The k+1 only needs to be performed when k is incremented, and the
j+1 could be changed so that it actually updates j, since the next
thing that is done is the ++j in the for statement:

	for (k = 0; k < row;++ k)
	{
		register int	temp = k + 1;

		for (j = 0; j < col;)
		{
			RDPXL (&j, &k, &pval);
			ival [temp] [++ j] += pval;
		}
	}

   Any optimizing compiler should be able to remove the loop invariant
k+1 from the inner loop.  I don't know how many will change the
code involving j, though.

   In any case, though, the biggest time-waster in the code you have
is the overhead involved in calling RDPXL (row * col) times.  Each
time, the arguments have to pushed onto the stack before the call
and popped afterwards.  If these are calls to subroutines provided
with the board, you have one (maybe two) choices:

- write an assembly language routine that you call once for each
  column that does the calls itself and returns a whole column at
  once

- see if there's such a call provided for you

   If you wrote RDPXL yourself, you should seriously consider writing
a new routine that returns a whole column or row at a time.

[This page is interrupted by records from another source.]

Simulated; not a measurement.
{"formula": "Cu2UO2(PO4)2", "space_group": "C2/m", "property": "infrared spectrum", "method": {"name": "r²SCAN, from the harmonic vibrations at Γ and the Born charges, with those charges from Berry phases, and with the electronic permittivity in HSE06", "program": "dft", "known_error": "In our tests of r²SCAN on 200 measured infrared and Raman lines of 41 crystals, half of the frequencies were within 1.6% and nine in ten within 7%, soft ones worst, but no intensity was compared with a measurement; none of those tests was on a magnet."}, "notes": ["In our tests HSE06's electronic permittivity was 5% below the measured one in MnO, and 7 to 25% below PBEsol+U's in four oxides.", "By symmetry, the optical modes are 11Ag + 7Bg, seen in Raman spectra alone; and 10Au + 14Bu, seen in infrared spectra alone.", "Only a few kinds of bond are examined in naming a mode's motion, so it may also stretch others.", "The lines are at their harmonic, transverse frequencies. Stability away from Γ wasn't calculated. Intensities are areas, averaged over directions and for a mole of the formula as it's written. A relative one has the largest as 100, and is null where symmetry forbids the line. Brackets give the direction of the field that is absorbed. Only the main shares of the kinetic energy are given.", "The values leave out spin–orbit coupling.", "The remaining notes are on the crystal's structure and ground state.", "r²SCAN can choose the wrong magnetic order, or give one to a crystal that really has none."], "caution": "The crystal's structure or ground state is in some doubt; see the notes after the results.", "values": {"infrared_active_lines": 24, "strongest_line_cm-1": 1084, "its_intensity_km_per_mol": 3630, "total_intensity_km_per_mol": 13453, "highest_polar_longitudinal_frequency_cm-1": 1216, "lines": [{"frequency_cm-1": 62, "symmetry": "Au (∥ b)", "relative_intensity": 0, "raman_active": false, "kinetic_energy": "Cu 76%, O 16%"}, {"frequency_cm-1": 74, "symmetry": "Bu (⊥ b)", "relative_intensity": 0, "raman_active": false, "kinetic_energy": "O 40%, U 30%, Cu 26%"}, {"frequency_cm-1": 87, "symmetry": "Bg", "relative_intensity": null, "raman_active": true, "kinetic_energy": "O 94%", "motion": "turns PO₄ groups"}, {"frequency_cm-1": 110, "symmetry": "Ag", "relative_intensity": null, "raman_active": true, "kinetic_energy": "O 84%, P 16%"}, {"frequency_cm-1": 118, "symmetry": "Bu (⊥ b)", "relative_intensity": 2, "raman_active": false, "kinetic_energy": "Cu 60%, U 25%"}, {"frequency_cm-1": 123, "symmetry": "Au (∥ b)", "relative_intensity": 0, "raman_active": false, "kinetic_energy": "Cu 59%, O 29%"}, {"frequency_cm-1": 142, "symmetry": "Ag", "relative_intensity": null, "raman_active": true, "kinetic_energy": "O 95%", "motion": "turns PO₄ groups"}, {"frequency_cm-1": 159, "symmetry": "Au (∥ b)", "relative_intensity": 1, "raman_active": false, "kinetic_energy": "O 69%"}, {"frequency_cm-1": 165, "symmetry": "Bg", "relative_intensity": null, "raman_active": true, "kinetic_energy": "O 97%"}, {"frequency_cm-1": 178, "symmetry": "Bu (⊥ b)", "relative_intensity": 1, "raman_active": false, "kinetic_energy": "O 56%, Cu 18%"}, {"frequency_cm-1": 186, "symmetry": "Au (∥ b)", "relative_intensity": 0, "raman_active": false, "kinetic_energy": "Cu 74%, O 21%"}, {"frequency_cm-1": 218, "symmetry": "Bu (⊥ b)", "relative_intensity": 11, "raman_active": false, "kinetic_energy": "O 55%, U 32%"}, {"frequency_cm-1": 241, "symmetry": "Ag", "relative_intensity": null, "raman_active": true, "kinetic_energy": "O 75%, P 25%", "motion": "shifts PO₄ groups"}, {"frequency_cm-1": 249, "symmetry": "Au (∥ b)", "relative_intensity": 5, "raman_active": false, "kinetic_energy": "O 79%, U 15%"}, {"frequency_cm-1": 252, "symmetry": "Bg", "relative_intensity": null, "raman_active": true, "kinetic_energy": "O 98%", "motion": "turns PO₄ groups"}, {"frequency_cm-1": 261, "symmetry": "Ag", "relative_intensity": null, "raman_active": true, "kinetic_energy": "O 89%"}, {"frequency_cm-1": 270, "symmetry": "Bu (⊥ b)", "relative_intensity": 2, "raman_active": false, "kinetic_energy": "O 94%"}, {"frequency_cm-1": 279, "symmetry": "Au (∥ b)", "relative_intensity": 0, "raman_active": false, "kinetic_energy": "O 79%, Cu 19%"}, {"frequency_cm-1": 305, "symmetry": "Bu (⊥ b)", "relative_intensity": 8, "raman_active": false, "kinetic_energy": "Cu 75%, O 24%"}, {"frequency_cm-1": 318, "symmetry": "Bu (⊥ b)", "relative_intensity": 10, "raman_active": false, "kinetic_energy": "Cu 55%, O 40%"}, {"frequency_cm-1": 340, "symmetry": "Bg", "relative_intensity": null, "raman_active": true, "kinetic_energy": "O 73%, P 27%", "motion": "shifts PO₄ groups"}, {"frequency_cm-1": 367, "symmetry": "Ag", "relative_intensity": null, "raman_active": true, "kinetic_energy": "O 100%", "motion": "bends PO₄ groups"}, {"frequency_cm-1": 373, "symmetry": "Au (∥ b)", "relative_intensity": 20, "raman_active": false, "kinetic_energy": "O 50%, Cu 25%, P 19%"}, {"frequency_cm-1": 382, "symmetry": "Bu (⊥ b)", "relative_intensity": 0, "raman_active": false, "kinetic_energy": "O 96%", "motion": "bends PO₄ groups"}, {"frequency_cm-1": 455, "symmetry": "Bg", "relative_intensity": null, "raman_active": true, "kinetic_energy": "O 100%", "motion": "bends PO₄ groups"}, {"frequency_cm-1": 524, "symmetry": "Ag", "relative_intensity": null, "raman_active": true, "kinetic_energy": "O 66%, P 34%", "motion": "bends PO₄ groups"}, {"frequency_cm-1": 529, "symmetry": "Au (∥ b)", "relative_intensity": 1, "raman_active": false, "kinetic_energy": "O 96%", "motion": "bends PO₄ groups"}, {"frequency_cm-1": 536, "symmetry": "Bu (⊥ b)", "relative_intensity": 5, "raman_active": false, "kinetic_energy": "O 53%, P 40%", "motion": "bends PO₄ groups"}, {"frequency_cm-1": 561, "symmetry": "Bu (⊥ b)", "relative_intensity": 5, "raman_active": false, "kinetic_energy": "O 59%, P 35%", "motion": "bends PO₄ groups"}, {"frequency_cm-1": 567, "symmetry": "Ag", "relative_intensity": null, "raman_active": true, "kinetic_energy": "O 66%, P 34%", "motion": "bends PO₄ groups"}, {"frequency_cm-1": 633, "symmetry": "Au (∥ b)", "relative_intensity": 7, "raman_active": false, "kinetic_energy": "O 76%, P 18%", "motion": "bends PO₄ groups"}, {"frequency_cm-1": 643, "symmetry": "Bg", "relative_intensity": null, "raman_active": true, "kinetic_energy": "O 82%, P 18%", "motion": "bends PO₄ groups"}, {"frequency_cm-1": 770, "symmetry": "Ag", "relative_intensity": null, "raman_active": true, "kinetic_energy": "O 97%", "motion": "stretches U–O"}, {"frequency_cm-1": 846, "symmetry": "Bu (⊥ b)", "relative_intensity": 43, "raman_active": false, "kinetic_energy": "O 87%", "motion": "stretches U–O"}, {"frequency_cm-1": 910, "symmetry": "Ag", "relative_intensity": null, "raman_active": true, "kinetic_energy": "O 61%, P 39%", "motion": "stretches P–O antisymmetrically"}, {"frequency_cm-1": 923, "symmetry": "Bu (⊥ b)", "relative_intensity": 72, "raman_active": false, "kinetic_energy": "O 63%, P 37%", "motion": "stretches P–O antisymmetrically"}, {"frequency_cm-1": 976, "symmetry": "Bu (⊥ b)", "relative_intensity": 25, "raman_active": false, "kinetic_energy": "O 82%, P 17%", "motion": "stretches P–O"}, {"frequency_cm-1": 991, "symmetry": "Ag", "relative_intensity": null, "raman_active": true, "kinetic_energy": "O 93%", "motion": "stretches P–O"}, {"frequency_cm-1": 1044, "symmetry": "Bu (⊥ b)", "relative_intensity": 53, "raman_active": false, "kinetic_energy": "O 81%, P 19%", "motion": "stretches P–O"}, {"frequency_cm-1": 1072, "symmetry": "Bg", "relative_intensity": null, "raman_active": true, "kinetic_energy": "O 57%, P 43%", "motion": "stretches P–O antisymmetrically"}, {"frequency_cm-1": 1084, "symmetry": "Au (∥ b)", "relative_intensity": 100, "raman_active": false, "kinetic_energy": "O 57%, P 43%", "motion": "stretches P–O antisymmetrically"}, {"frequency_cm-1": 1127, "symmetry": "Ag", "relative_intensity": null, "raman_active": true, "kinetic_energy": "O 72%, P 28%", "motion": "stretches P–O antisymmetrically"}]}, "structure": {"cell": {"a": 14.124, "b": 5.775, "c": 5.036, "beta": 107.42}, "sites": [["Cu", "4e", 0.25, 0.25, 0], ["U", "2c", 0, 0, 0.5], ["P", "4i", 0.3502, 0, 0.5822], ["O", "4i", 0.0928, 0, 0.8365], ["O", "4i", 0.2796, 0, 0.276], ["O", "4i", 0.284, 0, 0.7806], ["O", "8j", 0.0878, 0.2815, 0.3671]], "relaxed_in": "r²SCAN", "starting_structure": "a calculated one from the Materials Project"}, "ground_state": {"method": "r²SCAN", "program": "dft", "energy_above_hull_meV_per_atom": 0, "magnetic_order": "antiferromagnetic"}, "notes_on_the_results": {"notes": ["The Born charges, as means over directions and each element's atoms, are 2.12 for Cu, 5.65 for U, 4.39 for P and −1.87 for O. A line's dipole needn't follow from the mean Born charges, since their principal values run from 1.63 to 2.57 for Cu and from −4.08 to −0.72 for O.", "The remaining notes are on the crystal's structure and ground state.", "Without a U, the gap in r²SCAN of a compound with moments on an open d shell can be several times too narrow."]}, "run_times": {"this_property": ["r²SCAN finite-difference Γ-point phonons with their ground state (30 atoms, 36 k-points, spin-polarised): 51 min on 16 vCPUs (AMD EPYC).", "r²SCAN single point with Berry-phase polarisation, 28 runs (30 atoms, 75 k-points, spin-polarised): 2.2 to 6.0 min each on 16 vCPUs, summing to 1.9 h.", "HSE06 single point (30 atoms, 15 k-points, spin-polarised): 6.3 min on 16 vCPUs (AMD EPYC).", "HSE06 DFPT permittivity and Born charges with their ground state (30 atoms, 15 k-points, spin-polarised): 27 min on 32 vCPUs (AMD EPYC).", "Together these used 61 vCPU-hours."]}}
-10.289], [1.54, 7.641, -10.289], [4.618, 1.593, -10.286], [1.541, -0.002, -9.271], [4.62, -0.002, -9.268], [1.54, 6.081, -9.255], [4.618, 6.082, -9.255], [1.539, 3.157, -9.252], [4.618, 3.155, -9.253], [3.08, -0.001, -8.176], [6.16, -0.001, -8.176], [3.079, 6.112, -8.172], [6.157, 3.126, -8.17], [6.158, 6.112, -8.171], [3.079, 3.126, -8.17], [3.079, 7.683, -7.096], [6.158, 1.552, -7.098], [6.155, 7.684, -7.096], [3.08, 1.552, -7.098], [3.078, 4.62, -7.037], [6.158, 4.62, -7.037], [4.618, 1.547, -6.002], [1.54, 1.545, -6.002], [4.617, 7.69, -5.999], [1.539, 7.69, -6.002], [1.54, 4.618, -5.97], [4.618, 4.618, -5.972], [1.539, 3.074, -4.89], [1.539, 6.162, -4.89], [1.539, 0.0, -4.906], [4.618, 3.076, -4.89], [4.618, 6.16, -4.89], [4.618, 0.001, -4.907], [3.079, 0.0, -3.81], [3.079, 3.079, -3.81], [3.079, 6.157, -3.81], [6.157, 0.0, -3.81], [6.157, 3.079, -3.81], [6.157, 6.157, -3.81], [3.079, 1.539, -2.721], [3.079, 4.618, -2.721], [3.079, 7.696, -2.721], [6.157, 1.539, -2.721], [6.157, 4.618, -2.721], [6.157, 7.696, -2.721], [4.618, 7.696, -1.633], [4.618, 1.539, -1.633], [4.618, 4.618, -1.633], [1.539, 7.696, -1.633], [1.539, 1.539, -1.633], [1.539, 4.618, -1.633], [4.618, 0.0, -0.544], [4.618, 3.079, -0.544], [4.618, 6.157, -0.544], [1.539, 0.0, -0.544], [1.539, 3.079, -0.544], [1.539, 6.157, -0.544], [0.0, 6.157, 0.544], [0.0, 0.0, 0.544], [0.0, 3.079, 0.544], [3.079, 6.157, 0.544], [3.079, 0.0, 0.544], [3.079, 3.079, 0.544], [0.0, 7.696, 1.633], [0.0, 1.539, 1.633], [0.0, 4.618, 1.633], [3.079, 7.696, 1.633], [3.079, 1.539, 1.633], [3.079, 4.618, 1.633], [1.539, 4.618, 2.721], [1.539, 7.696, 2.721], [1.539, 1.539, 2.721], [4.618, 4.618, 2.721], [4.618, 7.696, 2.721], [4.618, 1.539, 2.721], [1.539, 6.157, 3.81], [1.539, 0.0, 3.81], [1.539, 3.079, 3.81], [4.618, 6.157, 3.81], [4.618, 0.0, 3.81], [4.618, 3.079, 3.81], [3.078, 3.074, 4.894], [3.078, 6.158, 4.903], [3.079, 0.004, 4.893], [6.157, 3.076, 4.894], [6.157, 6.157, 4.903], [6.157, 0.004, 4.893], [0.001, 1.54, 5.99], [3.08, 1.539, 5.991], [3.078, 7.711, 5.992], [6.157, 7.71, 5.991], [3.08, 4.604, 5.991], [0.001, 4.604, 5.993], [4.619, 1.538, 7.078], [1.538, 7.716, 7.075], [1.54, 1.539, 7.078], [4.618, 7.717, 7.074], [4.618, 4.596, 7.076], [1.541, 4.596, 7.076], [1.539, 6.157, 8.127], [4.619, 6.157, 8.127], [4.618, 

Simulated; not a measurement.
{"material": "amorphous P₀.₉B₀.₁O₂.₄ on Ge", "family": "amorphous insulators on silicon, germanium and other cubic channels", "design": {"channel": "Ge", "host": "P", "guest": "B", "share": 0.1, "nitrogen": 0}, "what": "one cell of amorphous P₀.₉B₀.₁O₂.₄", "formula": "B3O77P29", "method": "Quenched from the melt with the learned potential PET-MAD, which also gave the vibrations, and relaxed with its cell in r²SCAN (our DFT code). The gap with vibrations is from one snapshot, so its difference from the gap at rest is noisy. A gap is at Γ. It passes over one filled level for every 20 anions, and up to as many empty ones that are spread over fewer than ten atoms. The optical permittivity is from r²SCAN in VASP.", "check_against_measurements": {"summary": "This method failed its check, against internal photoemission from one group on 12 channels and photoemission from seven groups on silicon. Between channels, a change in the insulator's conduction edge over the channel's valence edge was 0.68 eV off (root mean square), where 0.5 was allowed and predicting no change gives 0.70. A change of insulator was 0.69 eV off for electrons, against 0.64, and 0.87 for holes, against 0.92. Without silica, both were about twice as far off as predicting no change. Against internal photoemission, the conduction edges of insulators other than silica lay 0.5 eV too low on silicon, on average, and 0.5 eV too high on germanium. Barriers for holes were 0.7 eV too high on average, and Al₂O₃'s and HfO₂'s on silicon 0.9 to 2.3 eV too high. Nine of the alloy channels weren't compared, SiGe among them. The channel's gap, which the barrier for electrons subtracts, is unchecked, as are the density, the permittivity and the bonds.", "properties": {}}, "caveats": ["By our own rule, a cell is partly crystallised if its cations' strongest Bragg peak is over half a perfect crystal's. Glassy ones have 0.15 to 0.4 of it, and some lie between.", "The hybrid's gaps of these glasses can miss those of real films by about 2 eV either way. Silica's is 9.9 eV against a measured 8.9 (Afanas'ev and Stesmans, 2000)."], "quench_ps": 13.8, "partly_crystallised": false, "density_g_cm3": 1.83, "optical_permittivity_zz": 1.915, "gap_ev": {"r2scan": 5.671, "hse06": 6.809, "dielectric_dependent_pbe0": 10.534, "dielectric_dependent_pbe0_with_vibrations": 10.229}, "cations": {"B": {"anions_around": 3.667, "median_bond_angstrom": 1.44}, "P": {"anions_around": 4.034, "median_bond_angstrom": 1.588}}, "largest_force_left_ev_angstrom": 0.822, "structure_from_learned_potential": {"lattice_angstrom": [[13.42, 0.0, 0.0], [0.0, 13.42, 0.0], [0.0, 0.0, 13.42]], "sites_fractional": [["O", 0.5529, 0.3165, 0.1798], ["O", 0.0835, 0.7672, 0.8064], ["O", 0.9952, 0.6976, 0.54], ["P", 0.8442, 0.4823, 0.0907], ["P", 0.7886, 0.7386, 0.333], ["O", 0.1934, 0.483, 0.3618], ["O", 0.6844, 0.7149, 0.3802], ["P", 0.4653, 0.7371, 0.1479], ["P", 0.313, 0.0103, 0.7774], ["O", 0.1472, 0.6871, 0.0941], ["P", 0.6538, 0.7134, 0.4998], ["O", 0.3596, 0.4917, 0.2485], ["O", 0.183, 0.4949, 0.5594], ["P", 0.9429, 0.433, 0.3938], ["P", 0.0436, 0.4689, 0.0238], ["P", 0.3668, 0.666, 0.9545], ["O", 0.6542, 0.4545, 0.8546], ["O", 0.4262, 0.8746, 0.4226], ["P", 0.8877, 0.9156, 0.4018], ["O", 0.406, 0.0648, 0.7298], ["O", 0.4357, 0.5895, 0.923], ["O", 0.4874, 0.5405, 0.373], ["O", 0.8425, 0.4653, 0.4174], ["P", 0.9853, 0.8022, 0.5614], ["O", 0.5455, 0.1175, 0.614], ["O", 0.9359, 0.522, 0.0256], ["B", 0.5036, 0.6169, 0.4455], ["O", 0.9782, 0.8664, 0.3417], ["O", 0.3637, 0.1878, 0.5953], ["O", 0.157, 0.8999, 0.3668], ["O", 0.0824, 0.8695, 0.5353], ["O", 0.0263, 0.493, 0.4546], ["O", 0.9868, 0.3579, 0.3295], ["O", 0.5921, 0.6122, 0.4957], ["P", 0.6642, 0.4818, 0.9574], ["O", 0.3975, 0.0154, 0.551], ["O", 0.9012, 0.8663, 0.5085], ["O", 0.7388, 0.7196, 0.5656], ["O", 0.1363, 0.3456, 0.4975], ["P", 0.1416, 0.4579, 0.4529], ["O", 0.8746, 0.6782, 0.356], ["O", 0.0922, 0.803, 0.2216], ["O", 0.5831, 0.4315, 0.0287], ["O", 0.3871, 0.704, 0.0682], ["P", 0.6931, 0.6988, 0.9475], ["O", 0.4091, 0.8222, 0.58], ["O", 0.4891, 0.0739, 0.9985], ["O", 0.7608, 0.7383, 0.0362], ["O", 0.6198, 0.7703, 0.9159], ["P", 0.1798, 0.5851, 0.0425], ["O", 0.4945, 0.7773, 0.7552], ["O", 0.8784, 0.0222, 0.3997], ["B", 0.851, 0.7069, 0.8253], ["O", 0.242, 0.8435, 0.1229], ["O", 0.2538, 0.7027, 0.2515], ["P", 0.3721, 0.9103, 0.5171], ["O", 0.3734, 0.9252, 0.0372], ["O", 0.5369, 0.5074, 0.1928], ["O", 0.2779, 0.5341, 0.0898], ["O", 0.4134, 0.4155, 0.089], ["O", 0.2462, 0.3569, 0.1661], ["O", 0.7584, 0.7403, 0.2175], ["P", 0.0731, 0.9031, 0.2834], ["O", 0.3558, 0.3276, 0.4646], ["O", 0.3327, 0.0313, 0.8934], ["O", 0.0953, 0.3748, 0.6892], ["O", 0.1105, 0.5455, 0.9532], ["O", 0.4178, 0.8347, 0.1919], ["P", 0.375, 0.3128, 0.5714], ["P", 0.4264, 0.997, 0.9583], ["P", 0.1755, 0.8407, 0.4685], ["P", 0.4292, 0.8319, 0.8196], ["O", 0.2555, 0.9167, 0.5136], ["O", 0.9625, 0.8321, 0.6732], ["P", 0.1676, 0.383, 0.6099], ["O", 0.2047, 0.7376, 0.4619], ["O", 0.3635, 0.7683, 0.8966], ["P", 0.823, 0.6988, 0.1277], ["O", 0.3417, 0.8942, 0.7679], ["P", 0.3134, 0.4381, 0.1499], ["O", 0.4403, 0.6926, 0.4505], ["O", 0.7715, 0.6613, 0.8676], ["O", 0.1036, 0.5149, 0.115], ["P", 0.5258, 0.4044, 0.1251], ["O", 0.7667, 0.4504, 0.0073], ["O", 0.272, 0.3401, 0.6344], ["P", 0.4391, 0.1061, 0.6214], ["O", 0.6511, 0.5954, 0.9879], ["O", 0.0691, 0.9936, 0.2262], ["O", 0.797, 0.583, 0.1326], ["O", 0.9275, 0.7246, 0.1247], ["O", 0.5694, 0.742, 0.1218], ["O", 0.0427, 0.3645, 0.9999], ["O", 0.4463, 0.6613, 0.2395], ["P", 0.9814, 0.7679, 0.7719], ["O", 0.215, 0.0333, 0.7406], ["O", 0.8896, 0.8022, 0.8436], ["O", 0.5742, 0.7971, 0.5053], ["P", 0.457, 0.5498, 0.2652], ["P", 0.1898, 0.7536, 0.1814], ["B", 0.4689, 0.7871, 0.4893], ["O", 0.8657, 0.4084, 0.1651], ["O", 0.4784, 0.9155, 0.8896], ["O", 0.797, 0.8557, 0.3561], ["O", 0.9193, 0.6646, 0.7601], ["O", 0.321, 0.9965, 0.2102], ["O", 0.4597, 0.3506, 0.6285], ["O", 0.2526, 0.6435, 0.9597], ["P", 0.3366, 0.9111, 0.1476]]}, "structure_after_r2scan": {"lattice_angstrom": [[13.405, -0.343, 0.185], [-0.343, 10.932, 0.234], [0.185, 0.234, 13.41]], "sites_fractional": [["O", 0.5711, 0.2298, 0.2099], ["O", 0.1057, 0.8207, 0.7717], ["O", 0.9955, 0.725, 0.5226], ["P", 0.8258, 0.4032, 0.099], ["P", 0.7774, 0.7278, 0.3411], ["O", 0.1254, 0.5354, 0.3665], ["O", 0.6732, 0.7014, 0.3891], ["P", 0.4798, 0.7326, 0.139], ["P", 0.344, 0.0483, 0.7623], ["O", 0.1491, 0.6291, 0.131], ["P", 0.6419, 0.7191, 0.5116], ["O", 0.3681, 0.4648, 0.2644], ["O", 0.1049, 0.5278, 0.5648], ["P", 0.8771, 0.4899, 0.3666], ["P", 0.0369, 0.3723, 0.0535], ["P", 0.3663, 0.6201, 0.9696], ["O", 0.6331, 0.3781, 0.8664], ["O", 0.4294, 0.9049, 0.4081], ["P", 0.8945, 0.9582, 0.3768], ["O", 0.4459, 0.0847, 0.7015], ["O", 0.424, 0.5254, 0.9287], ["O", 0.5004, 0.516, 0.3893], ["O", 0.7774, 0.4412, 0.399], ["P", 0.9898, 0.8513, 0.5479], ["O", 0.5759, 0.2097, 0.5911], ["O", 0.936, 0.444, 0.0592], ["B", 0.4788, 0.5799, 0.4931], ["O", 0.9807, 0.8862, 0.3254], ["O", 0.3945, 0.2747, 0.6198], ["O", 0.1538, 0.9656, 0.3509], ["O", 0.0916, 0.935, 0.5263], ["O", 0.9549, 0.4783, 0.4581], ["O", 0.931, 0.4854, 0.2697], ["O", 0.5777, 0.5999, 0.534], ["P", 0.6592, 0.423, 0.962], ["O", 0.4263, 0.0969, 0.5154], ["O", 0.9101, 0.9292, 0.4923], ["O", 0.7339, 0.7443, 0.5635], ["O", 0.1027, 0.3451, 0.4935], ["P", 0.0726, 0.4829, 0.4548], ["O", 0.8632, 0.6575, 0.3756], ["O", 0.1112, 0.7848, 0.2474], ["O", 0.5862, 0.3758, 0.0527], ["O", 0.3992, 0.6564, 0.0807], ["P", 0.7184, 0.6905, 0.9439], ["O", 0.4031, 0.8699, 0.5755], ["O", 0.5054, 0.1262, 0.001], ["O", 0.7709, 0.7314, 0.0438], ["O", 0.6655, 0.7858, 0.8956], ["P", 0.1802, 0.5133, 0.0714], ["O", 0.4991, 0.7679, 0.7638], ["O", 0.8852, 0.085, 0.3491], ["B", 0.8819, 0.707, 0.8289], ["O", 0.2472, 0.8291, 0.1174], ["O", 0.28, 0.6839, 0.2625], ["P", 0.3817, 0.9663, 0.4958], ["O", 0.3535, 0.9706, 0.0216], ["O", 0.5473, 0.4631, 0.213], ["O", 0.2791, 0.452, 0.1074], ["O", 0.42, 0.3291, 0.1311], ["O", 0.257, 0.2681, 0.2363], ["O", 0.7556, 0.7111, 0.2272], ["P", 0.0823, 0.922, 0.2649], ["O", 0.3396, 0.3271, 0.4429], ["O", 0.3698, 0.1002, 0.8695], ["O", 0.0932, 0.336, 0.6922], ["O", 0.1088, 0.4716, 0.9829], ["O", 0.43, 0.8547, 0.163], ["P", 0.3534, 0.3755, 0.5411], ["P", 0.4378, 0.0426, 0.9523], ["P", 0.1814, 0.9005, 0.4541], ["P", 0.4359, 0.8303, 0.8306], ["O", 0.2682, 0.996, 0.4856], ["O", 0.9622, 0.878, 0.6594], ["P", 0.1362, 0.3929, 0.6011], ["O", 0.207, 0.7745, 0.4535], ["O", 0.3703, 0.7502, 0.9128], ["P", 0.8243, 0.6715, 0.1351], ["O", 0.3489, 0.9048, 0.7826], ["P", 0.3226, 0.3639, 0.1917], ["O", 0.4286, 0.686, 0.4719], ["O", 0.8085, 0.6401, 0.8804], ["O", 0.1038, 0.4143, 0.1428], ["P", 0.5364, 0.3336, 0.1552], ["O", 0.7682, 0.3934, 0.9954], ["O", 0.2548, 0.4052, 0.6012], ["P", 0.4717, 0.1739, 0.6054], ["O", 0.6568, 0.5672, 0.9766], ["O", 0.0811, 0.0037, 0.1785], ["O", 0.7872, 0.532, 0.1328], ["O", 0.9292, 0.7081, 0.1392], ["O", 0.5789, 0.7495, 0.0946], ["O", 0.0247, 0.2472, 0.0244], ["O", 0.4768, 0.6622, 0.246], ["P", 0.9999, 0.8034, 0.756], ["O", 0.2533, 0.0861, 0.7187], ["O", 0.9162, 0.8292, 0.8403], ["O", 0.569, 0.8242, 0.5021], ["P", 0.4729, 0.5253, 0.2841], ["P", 0.2031, 0.7259, 0.1987], ["B", 0.4635, 0.8031, 0.4877], ["O", 0.8064, 0.2987, 0.1672], ["O", 0.4878, 0.9333, 0.8978], ["O", 0.8006, 0.8695, 0.3507], ["O", 0.9464, 0.6667, 0.7556], ["O", 0.317, 0.0219, 0.2063], ["O", 0.4236, 0.488, 0.5557], ["O", 0.2507, 0.6, 0.9863], ["P", 0.3349, 0.9297, 0.1354]]}, "run_times": ["r²SCAN and HSE06 on the channel's crystal in our DFT code (8 atoms): 44 s on 16 vCPUs (Intel Xeon).", "melt, quench and vibrations of the glass with PET-MAD, 6 runs (109 atoms): 2,769 to 3,545 s each on 4 vCPUs (AMD EPYC).", "r²SCAN relaxation of the glass in our DFT code, 5 runs (109 atoms): 585 to 1,845 s each on 16 vCPUs (AMD EPYC, Intel Xeon).", "levels of the glass in our DFT code, once with HSE06 and twice with dielectric-dependent PBE0, 5 runs (109 atoms): 256 to 562 s each on 16 vCPUs (AMD EPYC, Intel Xeon).", "r²SCAN relaxation of the glass in our DFT code, with no result: 3,229 s on 16 vCPUs (Intel Xeon).", "melt and quench of the insulator on the channel with PET-MAD, 10 runs (240 atoms): 537 to 1,461 s each on 16 vCPUs (AMD EPYC, Intel Xeon).", "r²SCAN relaxation of the stack in our DFT code, 10 runs (240 atoms): 346 to 1,359 s each on 16 vCPUs (AMD EPYC, Intel Xeon)."]}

   So the first suggestion basically involves optimizing the code
yourself instead of hoping the compiler will do so (you'd be
surprised at how much faster a program can run if you remove stuff
from loops that only needs to be done once!), and the second
involves trying to cut down the overhead of function calls.
These are both techniques that are generally applicable, especially
the first one when using non-optimizing compilers.
-- 
               More half-baked ideas from the oven of:
****************************************************************************
Stephen M. Dunn                               cs4g6ag@maccs.dcss.mcmaster.ca
     <std_disclaimer.h> = "\nI'm only an undergraduate ... for now!\n";